# ASSIGNED TASK
Across the entries below, count the lines that contain the word "permittivity" and reply with that number only.

Stored items from a collection
{"compound": "tetragonal LuMgNO", "space_group": "P4/mmm", "method": "DFT-PBEsol", "remark": "doubtful", "total (electronic + ionic) dielectric constant": 43.3}
{"compound": "cubic Li₃NbTe₄", "space_group": "P4̄3m", "method": "DFT-PBEsol", "total (electronic + ionic) dielectric constant": 5.4}
{"compound": "monoclinic K₃Y₂LuTe₆", "space_group": "C2/m", "method": "DFT-r2SCAN", "total (electronic + ionic) dielectric constant": 11.7}
{"compound": "Cs2Cu2SSe", "space_group": "Amm2", "method": "r2SCAN+D3(BJ)-ATM", "total (electronic + ionic) dielectric constant": 6.9}
{"compound": "Sr3Se2Te", "space_group": "P-3m1", "method": "DFT-PBEsol", "total (electronic + ionic) dielectric constant": 11.7}
{"compound": "post-perovskite MgGeO₃", "space_group": "Cmcm", "method": "DFT-r2SCAN", "total (electronic + ionic) dielectric constant": 20.5, "measured": "MgGeO3 (Pbca): static permittivity = 6.8 (polycrystal, microwave dielectric measurement)"}
{"compound": "tetragonal Cu₄ZrS₄", "space_group": "I4̄2m", "method": "DFT-r2SCAN", "total (electronic + ionic) dielectric constant": 9.7}
{"compound": "2H-ScCuO₂", "system": "uniaxially strained by +1% along [0001]", "method": "DFT-r2SCAN", "total (electronic + ionic) dielectric constant": 12.6}
{"compound": "cubic Li₆PO₅I", "space_group": "F4̄3m", "method": "r2SCAN+D4", "total (electronic + ionic) dielectric constant": 7.5}
{"compound": "cubic CsRbNaAlH₆", "space_group": "F4̄3m", "method": "DFT-PBEsol", "total (electronic + ionic) dielectric constant": 8.7}
{"compound": "hexagonal YScO₃", "space_group": "P6₃/mmc", "method": "DFT-r2SCAN", "total (electronic + ionic) dielectric constant": 20.0, "measured": "YScO3 (amorphous): static permittivity = 17 (film)"}
{"compound": "orthorhombic SrO₃", "space_group": "Aea2", "method": "DFT-PBEsol", "total (electronic + ionic) dielectric constant": 10.0}
{"compound": "tetragonal LiAgGa₂Te₄", "space_group": "I4̄", "method": "DFT-r2SCAN", "total (electronic + ionic) dielectric constant": 10.4}
{"compound": "rhombohedral Mg₄ZnS₅", "space_group": "R3m", "method": "DFT-r2SCAN", "total (electronic + ionic) dielectric constant": 6.8}
{"compound": "Bi2SO6", "space_group": "Ccce", "method": "r2SCAN+D3(BJ)-ATM", "total (electronic + ionic) dielectric constant": 57.2}
{"compound": "Lu2Y2GaN5", "space_group": "R-3m", "method": "DFT-PBEsol", "remark": "doubtful", "total (electronic + ionic) dielectric constant": 66.6}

# ANSWER SPACE
2